WORK TASK » Only one stretch of the records below is wanted: the lines from the one holding "imaginary) 101.8 cm⁻¹" through the one holding "gap 2.15 eV". Return it exactly, both ends included.

PROVIDED RECORDS »
****************************************
Formula	Symmetry	System	experiment	Functional	Remark	Result
MoIr3	P63/mmc	+1.2% biaxial strain in the (11-20) plane	-	DFT (PBEsol)	-	lowest optical phonon at the zone centre (negative if imaginary) 101.8 cm⁻¹
ordered AlSi₀.₂₅Ge₀.₇₅P	Cm, #8	-	-	MVS	-	calculated band gap 1.25 eV
MgTiN₂	Pmmn, #59	-	-	DFT-LDA	doubtful	mean electron mass 0.32 electron masses
InScGaY₂N₅	Cm, #8	-	-	HSE06 hybrid DFT	-	calculated smallest direct gap 3.019 eV
MoSSe	Cm, #8	-	MoSSe (P3m1): highest zone-centre phonon 442 cm⁻¹ (film, 1 layer, 10 K, Raman)	r²SCAN+D3(BJ)	without LO-TO splitting	top optical phonon 440 cm⁻¹
Co₂NiAl	P4/mmm, #123	-	-	PET-OMat-S (machine-learned potential)	-	lowest optical phonon at the zone centre (negative if imaginary) 171.4 cm⁻¹
K₂SCl₄	I4/mmm, #139	-	-	LDA (VWN)	-	calculated band gap 2.15 eV
CsRb2NbSe3Te	Cm	+1% uniaxial strain along [010]	-	DFT (PBEsol)	-	energy relative to the unstrained cell 0.162 meV/atom; uniaxial stress, positive in tension 0.134 GPa
In4BAs5	I-4	-	-	HSE06 hybrid DFT	-	energy of formation -0.23 eV per atom
stannite Zn₂CuInS₄	-	-	-	PET-OMat-S (machine-learned potential)	-	energy of formation -0.65 eV per atom
PdGaSn	F4̄3m, #216	constrained to the PdAlSn lattice	-	PET-OMAD-S (machine-learned potential)	without LO-TO splitting	top optical phonon 172 cm⁻¹
Cu₄As	I4/m, #87	-2.4% [110] uniaxial strain	-	DFT (PBEsol)	-	density of states within about 0.2 eV of the Fermi level 0.292 states/eV per atom; energy relative to the unstrained cell 2.146 meV/atom; uniaxial stress, positive in tension -2.293 GPa
YCuSe₂	P3m1, #156	-	-	M11	-	calculated band gap 6.66 eV
Cs₂MoOF₅	I4mm, #107	-	-	PET-OMat-S+D3(BJ) (machine-learned potential)	-	elastic constant C44 4.43 GPa; Poisson's ratio (Hill average) 0.357; longitudinal speed of sound in a polycrystal 2.281 km/s; transverse speed of sound in a polycrystal 1.074 km/s; elastic Debye temperature 129.0 K
ordered Cs₀.₅Rb₀.₅LaO₂	P6̄m2, #187	-	-	r2SCAN meta-GGA	-	energy of formation -2.82 eV per atom
Ti₂TaWN₄	I4/mmm, #139	-	-	DFT (PBEsol)	-	elastic constant C33 767.3 GPa; elastic constant C44 101.3 GPa; Poisson's ratio (Hill average) 0.297; longitudinal speed of sound in a polycrystal 7.105 km/s; transverse speed of sound in a polycrystal 3.819 km/s; elastic Debye temperature 593.8 K
cubic cadmium selenide	F4̄3m, #216	-3% [111] uniaxial strain	unstrained CdSe (sphalerite, F-43m): band gap 1.7 eV (300 K, direct)	rMGGAC	-	calculated smallest direct gap 1.735 eV
LaNiB₂	Amm2, #38	-	-	r2SCAN meta-GGA	-	transverse speed of sound in a polycrystal 2.936 km/s; elastic Debye temperature 392.5 K
Ba4Pt	Pm-3m	-	-	DFT (PBEsol)	without LO-TO splitting	top optical phonon 98 cm⁻¹
LaInCu₂O₄	P3̄m1, #164	-	-	HSE06 hybrid DFT	-	volume 16.1 Å³ per atom
CaIrSn	P4/nmm, #129	-	-	MACE-MPA-0 (machine-learned potential)	-	lowest optical phonon at the zone centre (negative if imaginary) 72.93 cm⁻¹
FeIr₇	Fm3̄m, #225	at 15 GPa	-	r2SCAN meta-GGA	not the ground state	density of states within about 0.2 eV of the Fermi level 0.686 states/eV per atom; spin polarisation near the Fermi level 0.92 %; largest spin moment on one atom 3.438 μB
MgYCu2Si2	P-3m1	-	-	r2SCAN meta-GGA	-	resistivity times mean free path, ρλ (along c) 11.95 10⁻¹⁶ Ω m²
KSc₂BiO₆	R3, #146	at 8 GPa	-	r2SCAN meta-GGA	-	lattice constant a 5.511 Å; lattice constant c 14.54 Å; density 5.652 g/cm³; mean distance to the nearest neighbour 2.088 Å; mean distance from the K site to its 6 nearest neighbours 2.634 Å
KTlPb₂Cl₆	R3, #146	(101̄0) in-plane biaxial strain of +1%	-	r2SCAN meta-GGA	without LO-TO splitting	top optical phonon 235 cm⁻¹
BaP₂	I4₁/amd, #141	-	-	HSE06 hybrid DFT	-	energy of formation -0.75 eV per atom
Pb₄SnSe₃Te₂	R3m, #160	-	-	r2SCAN meta-GGA	-	lowest optical phonon at the zone centre (negative if imaginary) -37.95 cm⁻¹
molybdenum monoarsenide	P6̄m2, #187	-1% [0001] uniaxial strain	-	r2SCAN meta-GGA	-	resistivity times mean free path, ρλ (in the basal plane) 14.18 10⁻¹⁶ Ω m²; resistivity times mean free path, ρλ (along c) 10.52 10⁻¹⁶ Ω m²; energy relative to the unstrained cell 1.620 meV/atom; uniaxial stress, positive in tension -3.245 GPa
AgZrZnSn	Pmmm, #47	-	-	PET-MAD-S 1.6 (machine-learned potential)	-	lowest optical phonon at the zone centre (negative if imaginary) 88.90 cm⁻¹
Sc5InN6	P2/m	-	-	r2SCAN meta-GGA	-	energy of formation -1.80 eV per atom
ordered Mg₀.₅Hg₀.₅O	C2/c, #15	-	-	DFT (PBEsol)	-	lattice constant a 12.47 Å; lattice constant b 3.140 Å; lattice constant c 5.714 Å; density 8.184 g/cm³; mean distance to the nearest neighbour 2.037 Å; β of the conventional cell 111.2 °
TaNb2MoP4	P3m1	-	-	DFT (PBEsol)	-	resistivity at 300 K 26.1 μΩ cm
****************************************
RESPONSE »
MoIr3	P63/mmc	+1.2% biaxial strain in the (11-20) plane	-	DFT (PBEsol)	-	lowest optical phonon at the zone centre (negative if imaginary) 101.8 cm⁻¹
ordered AlSi₀.₂₅Ge₀.₇₅P	Cm, #8	-	-	MVS	-	calculated band gap 1.25 eV
MgTiN₂	Pmmn, #59	-	-	DFT-LDA	doubtful	mean electron mass 0.32 electron masses
InScGaY₂N₅	Cm, #8	-	-	HSE06 hybrid DFT	-	calculated smallest direct gap 3.019 eV
MoSSe	Cm, #8	-	MoSSe (P3m1): highest zone-centre phonon 442 cm⁻¹ (film, 1 layer, 10 K, Raman)	r²SCAN+D3(BJ)	without LO-TO splitting	top optical phonon 440 cm⁻¹
Co₂NiAl	P4/mmm, #123	-	-	PET-OMat-S (machine-learned potential)	-	lowest optical phonon at the zone centre (negative if imaginary) 171.4 cm⁻¹
K₂SCl₄	I4/mmm, #139	-	-	LDA (VWN)	-	calculated band gap 2.15 eV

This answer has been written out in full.